**Task brief:**
Reprint the entire listing exactly.

**Data block:**
##########

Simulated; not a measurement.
{"formula": "Rb3Ag2CeCl9", "space_group": "P-3m1", "property": "effective masses", "method": {"name": "r²SCAN+rVV10 without spin–orbit coupling or phonons, as the bare bands' conductivity masses, averaged over each edge's carriers at 300 K", "program": "The DFT code and BoltzTraP2 26.3.1"}, "notes": ["A carrier's mass is the harmonic mean over directions.", "The distance to the next band is the least at one k-point, among the states within 0.1 eV of the edge.", "A density-of-states mass gives the effective density of states at 300 K, and can lie under the conductivity mass where a band isn't parabolic.", "Spin–orbit coupling splits a degenerate valence top, and can make the holes' density-of-states mass lighter.", "Values are capped at 50 mₑ. A heavier mass is only rough, and the interpolation's noise can make it far too light.", "The remaining notes are on the crystal's structure and ground state.", "r²SCAN+rVV10 puts Cu's and Ag's filled d levels too high, so such a compound's gap is typically 1 to 2 eV too narrow, and can close."], "caution": "Some of these results are doubtful; see the notes after them.", "structure": {"cell": {"a": 7.408, "c": 9.318}, "sites": [["Rb", "1a", 0, 0, 0], ["Rb", "2d", "1/3", "2/3", 0.2732], ["Ag", "2d", "1/3", "2/3", 0.8436], ["Ce", "1b", 0, 0, 0.5], ["Cl", "3e", 0.5, 0, 0], ["Cl", "6i", 0.1665, 0.8335, 0.6653]], "relaxed_in": "r²SCAN+rVV10", "starting_structure": "a calculated one from the Alexandria database"}, "values": {"electron_mass_mₑ": "over 50", "electron_masses_by_direction_mₑ": {"in the ab plane": "over 50", "along c": "over 50"}, "electron_density_of_states_mass_mₑ": 30, "effective_density_of_conduction_states_at_300_K_per_cm3": 4.2e+21, "conduction_bottom_at": "A", "distance_to_the_next_conduction_band_eV": 0.23, "hole_mass_mₑ": 5.3, "hole_masses_by_direction_mₑ": {"in the ab plane": 4.4, "along c": 8.8}, "hole_density_of_states_mass_mₑ": 7.9, "effective_density_of_valence_states_at_300_K_per_cm3": 5.6e+20, "valence_top_at": "Γ", "distance_to_the_next_valence_band_eV": 0.0}, "ground_state": {"method": "r²SCAN+rVV10", "program": "dft", "energy_above_hull_meV_per_atom": 38, "magnetic_order": "none"}, "notes_on_the_results": {"notes": ["The conduction band comes within 0.02 eV of its bottom at Γ too.", "Electrons, whose edge lies at A: 28000 mₑ in the ab plane and 24000 along c, with a harmonic mean of 27000. Their band comes within 0.02 eV of that edge at Γ, where the gap counts as direct. Their density-of-states mass, with all bands and valleys, is 30.4 mₑ. At the edge's own wavevector, the next band lies 0.25 eV higher. Among the states within 0.1 eV of the edge, that vertical distance falls to about 0.23 eV.", "Two bands meet at the valence top, to within 5 meV.", "HSE06 puts the conduction bottom at M, so the electrons' masses may differ from these.", "The gap of these bands, 0.18 eV, is well under HSE06's with spin–orbit coupling, 0.86, so their edges may be other states than the real ones, or have other shapes.", "The conduction band may be cerium's 4f, which r²SCAN misplaces."], "on_the_method": {"known_error": "We have no test on bands as narrow as its electrons' and holes', whose masses depend strongly on the functional, and whose real carriers often hop as small polarons."}}, "run_times": {"this_property": ["r²SCAN+rVV10 single point with band energies, 6 runs (15 atoms, 72 k-points): from 9 s (bands at 44 k-points) to 60 s (bands at 320 k-points) on 16 vCPUs (Intel Xeon), summing to 3.2 min.", "r²SCAN+rVV10 single point with band energies (15 atoms, 72 k-points, bands at 1 k-point): 21 s on 4 vCPUs (AMD EPYC).", "BoltzTraP2, band interpolation and Boltzmann transport (15 atoms, 9 bands, 233 irreducible k-points): 7 s on 4 vCPUs (AMD EPYC).", "Together these used 53 vCPU-minutes."]}}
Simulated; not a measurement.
{"formula": "C14H14IMnO6", "space_group": "P2_1", "property": "magnetic ground state among collinear orders", "method": {"name": "r²SCAN+rVV10", "program": "dft", "known_error": "On insulators without a U in our tests, it told rightly whether a magnet has a net moment or is an antiferromagnet in 124 of 135, missed measured ordered moments by 0.4 μB on average, and gave an order to 9 of 22 that really have none. Its competing phases and elements may have used any of our builds. Put on one zero, their energies agreed within 0.13 meV per atom in nine of ten, but about one magnetic run in fifty ended in another state."}, "notes": ["The values leave out spin–orbit coupling.", "In a crystal of molecules, the gap in r²SCAN+rVV10 was typically 35 to 45% narrower than by G₀W₀ in our tests."], "structure": {"cell": {"a": 11.054, "b": 6.442, "c": 11.508, "beta": 109.58}, "sites": [["Mn", "2a", 0.1985, -0.0021, 0.3966], ["H", "2a", 0.1505, 0.3796, 0.9042], ["H", "2a", 0.1604, 0.2709, 0.765], ["H", "2a", 0.1661, 0.5599, 0.3387], ["H", "2a", 0.2278, 0.1365, 0.9076], ["H", "2a", 0.2569, 0.5782, 0.7365], ["H", "2a", 0.2695, 0.6898, 0.8815], ["H", "2a", 0.3154, 0.149, 0.1402], ["H", "2a", 0.3546, 0.6739, 0.5485], ["H", "2a", 0.3503, 0.9048, 0.7073], ["H", "2a", 0.3712, 0.492, 0.1342], ["H", "2a", 0.4078, 1.0036, 0.8592], ["H", "2a", 0.4618, 0.6168, 0.2742], ["H", "2a", 0.4757, 1.002, 0.4959], ["H", "2a", 0.4895, 0.1747, 0.0595], ["C", "2a", 0.0858, 0.9157, 0.4662], ["C", "2a", 0.0847, 0.1587, 0.2901], ["C", "2a", 0.2112, 0.2893, 0.8645], ["C", "2a", 0.2325, 0.6868, 0.3492], ["C", "2a", 0.2368, 0.823, 0.2543], ["C", "2a", 0.2502, 0.2002, 0.5061], ["C", "2a", 0.3171, 0.586, 0.8343], ["C", "2a", 0.3318, 0.7475, 0.4595], ["C", "2a", 0.3367, 0.9727, 0.3045], ["C", "2a", 0.3845, 0.1292, 0.2345], ["C", "2a", 0.3957, 0.9211, 0.4314], ["C", "2a", 0.4302, 0.8981, 0.7949], ["C", "2a", 0.4456, 0.6769, 0.8442], ["C", "2a", 0.4472, 0.4706, 0.2238], ["O", "2a", 0.0117, 0.2638, 0.2189], ["O", "2a", 0.0144, 0.8631, 0.5139], ["O", "2a", 0.2861, 0.3275, 0.5799], ["O", "2a", 0.3319, 0.3855, 0.8871], ["O", "2a", 0.4037, 0.3226, 0.2948], ["O", "2a", 0.4995, 0.5481, 0.7718], ["I", "2a", 0.1256, 0.7923, 0.0696]], "relaxed_in": "r²SCAN+rVV10", "starting_structure": "a measured one from the Crystallography Open Database"}, "values": {"magnetic_order": "none", "kind_of_order_is_decided_in_this_method": true, "net_moment_μB_per_formula_unit": 0.0}, "ground_state": {"method": "r²SCAN+rVV10", "program": "dft", "energy_above_hull_meV_per_atom": 298}, "notes_on_the_results": {"notes": ["No moments survive from a start with parallel spins."]}}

##########

**Written response:**
Simulated; not a measurement.
{"formula": "Rb3Ag2CeCl9", "space_group": "P-3m1", "property": "effective masses", "method": {"name": "r²SCAN+rVV10 without spin–orbit coupling or phonons, as the bare bands' conductivity masses, averaged over each edge's carriers at 300 K", "program": "The DFT code and BoltzTraP2 26.3.1"}, "notes": ["A carrier's mass is the harmonic mean over directions.", "The distance to the next band is the least at one k-point, among the states within 0.1 eV of the edge.", "A density-of-states mass gives the effective density of states at 300 K, and can lie under the conductivity mass where a band isn't parabolic.", "Spin–orbit coupling splits a degenerate valence top, and can make the holes' density-of-states mass lighter.", "Values are capped at 50 mₑ. A heavier mass is only rough, and the interpolation's noise can make it far too light.", "The remaining notes are on the crystal's structure and ground state.", "r²SCAN+rVV10 puts Cu's and Ag's filled d levels too high, so such a compound's gap is typically 1 to 2 eV too narrow, and can close."], "caution": "Some of these results are doubtful; see the notes after them.", "structure": {"cell": {"a": 7.408, "c": 9.318}, "sites": [["Rb", "1a", 0, 0, 0], ["Rb", "2d", "1/3", "2/3", 0.2732], ["Ag", "2d", "1/3", "2/3", 0.8436], ["Ce", "1b", 0, 0, 0.5], ["Cl", "3e", 0.5, 0, 0], ["Cl", "6i", 0.1665, 0.8335, 0.6653]], "relaxed_in": "r²SCAN+rVV10", "starting_structure": "a calculated one from the Alexandria database"}, "values": {"electron_mass_mₑ": "over 50", "electron_masses_by_direction_mₑ": {"in the ab plane": "over 50", "along c": "over 50"}, "electron_density_of_states_mass_mₑ": 30, "effective_density_of_conduction_states_at_300_K_per_cm3": 4.2e+21, "conduction_bottom_at": "A", "distance_to_the_next_conduction_band_eV": 0.23, "hole_mass_mₑ": 5.3, "hole_masses_by_direction_mₑ": {"in the ab plane": 4.4, "along c": 8.8}, "hole_density_of_states_mass_mₑ": 7.9, "effective_density_of_valence_states_at_300_K_per_cm3": 5.6e+20, "valence_top_at": "Γ", "distance_to_the_next_valence_band_eV": 0.0}, "ground_state": {"method": "r²SCAN+rVV10", "program": "dft", "energy_above_hull_meV_per_atom": 38, "magnetic_order": "none"}, "notes_on_the_results": {"notes": ["The conduction band comes within 0.02 eV of its bottom at Γ too.", "Electrons, whose edge lies at A: 28000 mₑ in the ab plane and 24000 along c, with a harmonic mean of 27000. Their band comes within 0.02 eV of that edge at Γ, where the gap counts as direct. Their density-of-states mass, with all bands and valleys, is 30.4 mₑ. At the edge's own wavevector, the next band lies 0.25 eV higher. Among the states within 0.1 eV of the edge, that vertical distance falls to about 0.23 eV.", "Two bands meet at the valence top, to within 5 meV.", "HSE06 puts the conduction bottom at M, so the electrons' masses may differ from these.", "The gap of these bands, 0.18 eV, is well under HSE06's with spin–orbit coupling, 0.86, so their edges may be other states than the real ones, or have other shapes.", "The conduction band may be cerium's 4f, which r²SCAN misplaces."], "on_the_method": {"known_error": "We have no test on bands as narrow as its electrons' and holes', whose masses depend strongly on the functional, and whose real carriers often hop as small polarons."}}, "run_times": {"this_property": ["r²SCAN+rVV10 single point with band energies, 6 runs (15 atoms, 72 k-points): from 9 s (bands at 44 k-points) to 60 s (bands at 320 k-points) on 16 vCPUs (Intel Xeon), summing to 3.2 min.", "r²SCAN+rVV10 single point with band energies (15 atoms, 72 k-points, bands at 1 k-point): 21 s on 4 vCPUs (AMD EPYC).", "BoltzTraP2, band interpolation and Boltzmann transport (15 atoms, 9 bands, 233 irreducible k-points): 7 s on 4 vCPUs (AMD EPYC).", "Together these used 53 vCPU-minutes."]}}
Simulated; not a measurement.
{"formula": "C14H14IMnO6", "space_group": "P2_1", "property": "magnetic ground state among collinear orders", "method": {"name": "r²SCAN+rVV10", "program": "dft", "known_error": "On insulators without a U in our tests, it told rightly whether a magnet has a net moment or is an antiferromagnet in 124 of 135, missed measured ordered moments by 0.4 μB on average, and gave an order to 9 of 22 that really have none. Its competing phases and elements may have used any of our builds. Put on one zero, their energies agreed within 0.13 meV per atom in nine of ten, but about one magnetic run in fifty ended in another state."}, "notes": ["The values leave out spin–orbit coupling.", "In a crystal of molecules, the gap in r²SCAN+rVV10 was typically 35 to 45% narrower than by G₀W₀ in our tests."], "structure": {"cell": {"a": 11.054, "b": 6.442, "c": 11.508, "beta": 109.58}, "sites": [["Mn", "2a", 0.1985, -0.0021, 0.3966], ["H", "2a", 0.1505, 0.3796, 0.9042], ["H", "2a", 0.1604, 0.2709, 0.765], ["H", "2a", 0.1661, 0.5599, 0.3387], ["H", "2a", 0.2278, 0.1365, 0.9076], ["H", "2a", 0.2569, 0.5782, 0.7365], ["H", "2a", 0.2695, 0.6898, 0.8815], ["H", "2a", 0.3154, 0.149, 0.1402], ["H", "2a", 0.3546, 0.6739, 0.5485], ["H", "2a", 0.3503, 0.9048, 0.7073], ["H", "2a", 0.3712, 0.492, 0.1342], ["H", "2a", 0.4078, 1.0036, 0.8592], ["H", "2a", 0.4618, 0.6168, 0.2742], ["H", "2a", 0.4757, 1.002, 0.4959], ["H", "2a", 0.4895, 0.1747, 0.0595], ["C", "2a", 0.0858, 0.9157, 0.4662], ["C", "2a", 0.0847, 0.1587, 0.2901], ["C", "2a", 0.2112, 0.2893, 0.8645], ["C", "2a", 0.2325, 0.6868, 0.3492], ["C", "2a", 0.2368, 0.823, 0.2543], ["C", "2a", 0.2502, 0.2002, 0.5061], ["C", "2a", 0.3171, 0.586, 0.8343], ["C", "2a", 0.3318, 0.7475, 0.4595], ["C", "2a", 0.3367, 0.9727, 0.3045], ["C", "2a", 0.3845, 0.1292, 0.2345], ["C", "2a", 0.3957, 0.9211, 0.4314], ["C", "2a", 0.4302, 0.8981, 0.7949], ["C", "2a", 0.4456, 0.6769, 0.8442], ["C", "2a", 0.4472, 0.4706, 0.2238], ["O", "2a", 0.0117, 0.2638, 0.2189], ["O", "2a", 0.0144, 0.8631, 0.5139], ["O", "2a", 0.2861, 0.3275, 0.5799], ["O", "2a", 0.3319, 0.3855, 0.8871], ["O", "2a", 0.4037, 0.3226, 0.2948], ["O", "2a", 0.4995, 0.5481, 0.7718], ["I", "2a", 0.1256, 0.7923, 0.0696]], "relaxed_in": "r²SCAN+rVV10", "starting_structure": "a measured one from the Crystallography Open Database"}, "values": {"magnetic_order": "none", "kind_of_order_is_decided_in_this_method": true, "net_moment_μB_per_formula_unit": 0.0}, "ground_state": {"method": "r²SCAN+rVV10", "program": "dft", "energy_above_hull_meV_per_atom": 298}, "notes_on_the_results": {"notes": ["No moments survive from a start with parallel spins."]}}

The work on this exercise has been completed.